For plants, it is extra important to prevent contamination of photosynthetic surfaces, like their leaves, which could otherwise seriously inhibit the plant's growth.
Like plants and insects protects themselves with the help of lotus effects, nanocoatings are used in a wide range from the aerospace industry to the food industry for protecting different surfaces.
The phenomenon was first discovered by Dettre and Johnson in 1964 whilst studying hydrophobic surfaces. Their work would later develop into a theoretical model based on experiments with glass beads coated with paraffin and PTFE telomer. Some further work was conducted in the 1970s by Wilhelm Barthlott and Ehler with many biotechnological applications emerging since the 1990s.
This led to an explosion in manmade products from coatings to paints to roof tiles, fabrics and other surfaces that can stay dry and clean themselves. For most this tends to be achieved using special fluorochemical or silicone treatments on structured surfaces or in combination with micro-scale particulates.
In addition to chemical surface treatments, which can be removed over time, metals have been sculpted with femtosecond pulse lasers to produce the Lotus Effect.
What is Nasiol?
Nasiol is a registered trademark of Artekya Technology who is a pioneering protective nanocoating producer in Turkey and Europe. Artekya is actually an off-shoot of Istanbul Technical University's Nano FMG Group who have been conducting research into nanotechnology since 2005.

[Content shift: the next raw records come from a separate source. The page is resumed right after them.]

## AlIn₃P₄ in P4̄3m, fixed AlIn₃As₄ cell
PBEsol results
hole mass (harmonic mean over directions): 0.091 m_e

DFT results

[DFT (PBEsol)] orthorhombic PdIr [Fddd, No. 70]: density of states within about 0.4 eV of the Fermi level = 1.135 states/eV per atom, shear modulus (Hill average) = 132.9 GPa, Young's modulus (Hill average) = 347.1 GPa, Poisson's ratio (Hill average) = 0.306, longitudinal speed of sound in a polycrystal = 5.213 km/s, transverse speed of sound in a polycrystal = 2.756 km/s
[r2SCAN-L] tetragonal Cu5PdBaP2 [P4/mmm, No. 123], Se_P center, 1 in 8: density of states within about 0.4 eV of the Fermi level = 0.368 states/eV per atom
[r2SCAN-L] triclinic Na2Te2AsPO10 [P1, No. 1]: onset of strong absorption (10 per μm) = 4.096 eV, reflectance at 589 nm = 11.23 %, refractive index at 589 nm = 2.008, extinction coefficient at 589 nm = 0.000, refractive index at 193 nm = 1.810, extinction coefficient at 193 nm = 1.090
[vdW-DF2] K2LiAlH6 [Fm-3m], neutral K vacancy, 40-atom cell, from the pure elements: formation energy = 3.5 eV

Compound & Case & Method & Remark & Segregation energy from a substitutional site in bulk Si (negative if bound) [eV] \\
\hline
Au substituting for Si at the Σ13 (510)[001] symmetric tilt grain boundary in diamond-cubic Si & substituting for Si 1.7 Å from the boundary plane, charge 0, one solute atom per 1.51 nm² & r²SCAN & not checked against measurements & -0.70 \\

Calculated properties

DFT-PBE run on NaAg2 in Fd-3m, at 2.5 GPa finished: volume = 21 Å³/atom [measured: NaAg2 (Fd-3m) at ambient pressure: volume = 20.72 Å³/atom (diffraction)]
crystal, space group, method, result, expt.
wurtzite SiC, -, MS2, hole mass (harmonic mean over directions) 0.691 m_e, "SiC (4H, P63mc): hole mass 1 m_e (300 K)"
V₂Mn₄O₉, P-3c1, PBE+U, lattice constant a 5.256 Å; lattice constant c 14.04 Å, -
ScZn₂CuSe₄, I-42m, DFT-LDA, hole mass (harmonic mean over directions) 0.810 m_e; shear modulus (Hill average) 18.85 GPa; Young's modulus (Hill average) 51.96 GPa; elastic constant C11 85.43 GPa; elastic constant C12 59.98 GPa, -
KYCo2O6, P4/mmm, vdW-DF, net magnetic moment 0.34 μB per atom, -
CdAu2Sn intermetallic (F-43m, #216) was studied in PET-OMat-S (machine-learned potential) (remark: without LO-TO splitting), where its top zone-centre optical mode equals 103 1/cm.
Within PET-OMat-S (machine-learned potential), MnFe2Ni3 intermetallic (P4/mmm, #123) (remark: without LO-TO splitting) is found to have a top zone-centre optical mode of 277 1/cm.
TiTaRu2 intermetallic (Fm-3m, #225) (at 6 GPa) was studied in SevenNet-0 (machine-learned potential) (remark: without LO-TO splitting), where its top zone-centre optical mode equals 182 1/cm.
ScTaAlAs (Pmmn) was studied in PET-OMAD-S (machine-learned potential) (remark: without LO-TO splitting), where its top zone-centre optical mode equals 339 1/cm.
Within PBE, RuAl2 intermetallic (I4/mmm, #139) (at 15 GPa) (remark: without LO-TO splitting) is found to have a top zone-centre optical mode of 481 1/cm.
Within PET-MAD-S 1.6 (machine-learned potential), NaSr2SiI (P4mm, #99) (+6.75% shear strain between [100] and [001]) (remark: without LO-TO splitting) is found to have a top zone-centre optical mode of 277 1/cm.
L10 NiCu (-1.6% biaxial strain in the (001) plane) was studied in PET-OMat-S (machine-learned potential) (remark: without LO-TO splitting), where its top zone-centre optical mode equals 281 1/cm.
Cr3FeSi4 (R3) was studied in MACE-MPA-0 (machine-learned potential) (remark: without LO-TO splitting), where its top zone-centre optical mode equals 429 1/cm.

"Artekya Technology has accomplished and continues to develop effective and innovative products for commercial and easy-spray retail goods under the brand of Nasiol." - Nasiol.
Artekya was founded in 2008 as Nano FMG Group and was the first and only Turkish nanocoating producer as well as only one of thirteen in the world. In 2016, Artekya Technology starts to provide research and development projects on nanotechnology.

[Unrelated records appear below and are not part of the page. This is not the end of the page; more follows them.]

In4SiS3 [P2/c] by HSE06 (remark: doubtful: it includes the strain energy of another functional's geometry) → energy of formation -0.29 eV/atom
monoclinic C7H5IO2 [P2_1, monoclinic] by LDA (remark: doubtful: it includes the strain energy of another functional's geometry) → energy of formation -0.25 eV/atom
orthorhombic Sc3Ti3Rh4In6 [Amm2, orthorhombic] by PBEsol → energy of formation -0.59 eV/atom
trigonal MgPbZn4Te6 [P3m1, trigonal] by LDA → energy of formation -0.29 eV/atom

Calculated properties

CsK2TcBr8 [#10]
functional: r2SCAN+rVV10
largest on-site spin moment (sphere-integrated): 2.17 Bohr magnetons

LaCo3Cu2 [P6/mmm]
functional: DFT (r2SCAN)
largest on-site spin moment (sphere-integrated): 1.72 Bohr magnetons

MoMnPd4 [#123]
functional: DFT (r2SCAN)
largest on-site spin moment (sphere-integrated): 4.04 Bohr magnetons

Ca2NiFeN2 [#47]
functional: DFT (r2SCAN)
largest on-site spin moment (sphere-integrated): 2.27 Bohr magnetons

{"formula": "triclinic Mg1 O8 Sb4", "sg": "P-1, triclinic", "xc": "DFT-PBEsol", "onset of strong absorption (10 per μm) [eV]": 2.231, "reflectance at 589 nm [%]": 28.56, "refractive index at 589 nm": 3.276, "extinction coefficient at 589 nm": 0.242, "refractive index at 193 nm": 1.773, "extinction coefficient at 193 nm": 1.440}
{"formula": "trigonal Mg2 Pb1 Se2 Sn1 Te2", "sg": "P3m1, trigonal", "case": "biaxially strained by -3% in the (0001) plane, cell otherwise fixed", "xc": "DFT-r2SCAN", "onset of strong absorption (10 per μm) [eV]": 2.345, "reflectance at 589 nm [%]": 33.19, "refractive index at 589 nm": 3.715, "extinction coefficient at 589 nm": 0.103, "refractive index at 193 nm": 1.694, "extinction coefficient at 193 nm": 1.638}
{"formula": "orthorhombic As2 O6 Te1", "sg": "Cmce, orthorhombic", "xc": "DFT-r2SCAN", "onset of strong absorption (10 per μm) [eV]": 3.636, "reflectance at 589 nm [%]": 13.51, "refractive index at 589 nm": 2.157, "extinction coefficient at 589 nm": 0.090, "refractive index at 193 nm": 2.052, "extinction coefficient at 193 nm": 0.770}
{"formula": "alpha-TeO2", "xc": "SCAN+rVV10", "onset of strong absorption (10 per μm) [eV]": 3.560, "reflectance at 589 nm [%]": 18.55, "refractive index at 589 nm": 2.513, "extinction coefficient at 589 nm": 0.000, "refractive index at 193 nm": 1.930, "extinction coefficient at 193 nm": 1.482, "measured": "refractive index = 2.35"}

Their nanocoatings under the brand of Nasiol are ultra-thin silicon dioxide-based coatings that provide easy cleaning, high-gloss, hydrophobic protection from a variety of environmental contaminants. They have dubbed it as "Smart Silis Tech" meaning that the product material is based on nanotechnology and whole products include “Smart Silis Tech” technology provides excellent cost-effectiveness over the lifetime of the product.
This is because it reduces the use of raw materials and detergents over time and therefore, has a lower environmental impact than some alternatives.
How is Nasiol different?
Most existing nanocoatings tend to be nano-ceramic coatings, anti-graffiti products, anti-scratch coatings and, of course, water repellants. Nasiol coatings have been designed to be applicable to a wide range of surfaces in many different industries from textile to automotive: painted surfaces, glass, ceramics, metal, wood, plastic, textile, metal alloys, and mineral surfaces.

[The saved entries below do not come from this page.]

Computed values

amorphous SiO2 with 4.1 OH per nm², reaction [C4H7O2]* + Ru(tmm)(CO)3 → [C4H7O2]Ru(tmm)(CO)2* + CO (Ru(tmm)(CO)3 = tricarbonyl(trimethylenemethane)ruthenium) at a full inhibitor layer of butanoic acid (bound by nPrCOOH + OH* → C4H7O2* + H2O; 3.4 per nm²), less one molecule per cell,, 1.45 nm² cell, gas at 10 Pa by transition-state theory on HSE06-D3(BJ)//r2SCAN+rVV10 (remark: not checked against measurements; an unconfirmed saddle; one patch of a glass that a learned potential made; the separated products may be too high; the slab has a lower form; with estimated vibrations) => log10 of the net rate per site in s⁻¹, ignoring competing reactions (150 °C) -15.3, log10 of the net rate per site in s⁻¹, ignoring competing reactions (250 °C) -12.7, log10 of the net rate per site in s⁻¹, ignoring competing reactions (350 °C) -10.9
a-Si3N4 with an areal density of 4.3 per nm² for NH2 and 4.3 per nm² for NH, reaction RuO4 → RuO4* (in which the surface's Si-N bond parts) at a full inhibitor layer of pivalic acid (bound by tBuCOOH + NH2* → C5H9O2* + NH3; 3.4 per nm²), 1.16 nm² supercell, gas pressure 10 Pa by transition-state theory on rev-vdW-DF2//r2SCAN+rVV10 (remark: not checked against measurements; a structure isn't fully relaxed; from a constrained structure, not a true saddle; its edge-sharing tetrahedra may be unusually reactive; its electronic state is in doubt; one patch of a glass that a learned potential made; other bonds change too; the final products' energy is unknown; the slab has a lower form; with estimated vibrations) => log10 of the net rate per site in s⁻¹, ignoring competing reactions (150 °C) -47.5, log10 of the net rate per site in s⁻¹, ignoring competing reactions (250 °C) -38.3, log10 of the net rate per site in s⁻¹, ignoring competing reactions (350 °C) -32.0
Ru (0001), bare, reaction MoO2Cl2 → MoO2Cl* + Cl* at a full inhibitor layer of aniline (bound by aniline → C6H6N* + ½ H2; 1.9 per nm²), 1.57 nm² supercell, gas pressure 10 Pa by transition-state theory on rev-vdW-DF2//r2SCAN+rVV10 (remark: not checked against measurements; an upper limit; with estimated vibrations) => log10 of the net rate per site in s⁻¹, ignoring competing reactions (250 °C) 4.2, log10 of the net rate per site in s⁻¹, ignoring competing reactions (400 °C) 4.2, log10 of the net rate per site in s⁻¹, ignoring competing reactions (550 °C) 4.1
W(110) with a (2×1) array of threefold-coordinated O adatoms at a coverage of 0.5 ML, reaction SiMe3(NMe2) → SiMe3* + NMe2* (SiMe3(NMe2) = (dimethylamino)trimethylsilane), 1.13 nm² supercell, gas pressure 10 Pa by transition-state theory on r2SCAN+rVV10 (remark: this method missed its lab check on sticking probabilities; with estimated vibrations) => log10 of the net rate per site in s⁻¹, ignoring competing reactions (150 °C) -2.0, log10 of the net rate per site in s⁻¹, ignoring competing reactions (250 °C) -2.3, log10 of the net rate per site in s⁻¹, ignoring competing reactions (350 °C) -2.5, log10 of the net rate per site in s⁻¹, ignoring competing reactions (450 °C) -3.0
amorphous Al2O3 surface with an OH density of 7.2 nm⁻², reaction [C4H12NSi]* + Ru(tmm)(CO)3 → [C4H12NSi]Ru(tmm)(CO)2* + CO (Ru(tmm)(CO)3 = tricarbonyl(trimethylenemethane)ruthenium) at a full inhibitor layer of bis(dimethylamino)dimethylsilane (bound by SiMe2(NMe2)2 + H* → SiC4H12N* + C2H7N; 1.8 per nm²), less one molecule per cell,, 1.11 nm² supercell, gas pressure 10 Pa by transition-state theory on optB88-vdW//r2SCAN+rVV10 (remark: not checked against measurements; an unconfirmed saddle; one patch of a glass that a learned potential made; the slab has a lower form; with estimated vibrations) => log10 of the net rate per site in s⁻¹, ignoring competing reactions (150 °C) -13.5, log10 of the net rate per site in s⁻¹, ignoring competing reactions (250 °C) -11.0, log10 of the net rate per site in s⁻¹, ignoring competing reactions (350 °C) -9.2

{"formula": "orthorhombic La₂AlSi₂", "sg": "Immm, no. 71", "xc": "PBEsol", "Debye temperature from elastic wave velocities [K]": 353.7}
{"formula": "Sc2S3", "sg": "C2/m", "case": "-2.25% uniaxial strain along [010]", "xc": "HSE06", "calculated band-gap energy [eV]": 2.01, "experiment": "unstrained Sc2S3 (Fddd): band gap 2.8 eV"}
{"formula": "hexagonal KNbS₂", "sg": "P-6m2, no. 187", "xc": "WC", "remark": "doubtful: it includes the strain energy of another functional's geometry", "heat of formation [eV per atom]": -1.40}
{"formula": "tetragonal BaAg₂Ge₂", "sg": "I4/mmm, no. 139", "xc": "PBEsol", "a-axis length [Å]": 4.562, "cell parameter along the c axis [Å]": 10.63, "mass density [g/cc]": 7.483, "average distance from each atom to its closest neighbor [Å]": 2.774, "experiment": "a = 4.58, c = 10.69 Å (ThCr2Si2 type)"}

When a F-on-C substitution in 3C-SiC in F-43m (3C polytype, charge +2, spin 1/2, about C3v symmetry, nucleus: C with 4 Si at 1.87 to 1.89 Å, 4.53 Å from the atom with the most spin, mean of 6 alike) is calculated with HSE06 (remark: probably depends on the cell's size), the ¹³C Fermi contact term a is 15.2 MHz, the ¹³C anisotropic hyperfine parameter b (A∥ = a + 2b) is 0.15 MHz, the ∫(ρ↑ − ρ↓) dV over the atom's Voronoi cell is 0.004 electrons, the N_s↑ − N_s↓ in the atom's PAW sphere is 0.002 electrons and the integrated p spin density inside the atomic PAW sphere is 0.001 electrons.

Their nanocoating topcoats are very easy-to-apply and provide surfaces both "protection from environmental aspects and multiple features without changing surface characteristics like color, texture, and breathability." - Nasiol.
Nasiol's nanocoatings have a range of benefits including:
- Coated surfaces are easy-cleaning. This helps surfaces stay clean and, by extension, saves time and resources that would be otherwise be needed for maintenance.
- Coated surfaces gain corrosion resistance. Surfaces protected by Nasiol nanocoatings have no corrosion for a year to five year period according to the surface type and type of product application.
- Nasiol coatings provide scratch resistance and high-gloss. The coating provides a superior hardness of the surface which is ideal for delicate paintwork on cars, yachts, eyeglasses, helmets, mobile phones and many other products.
- Their products are water repellent. This ensures visibility through transparent materials like windscreens. It also protects surfaces prone to water damage, like textiles, woods, plastics, painted surfaces, and metals.
- Nanoparticles can also provide UV protection by acting as UV ray filters.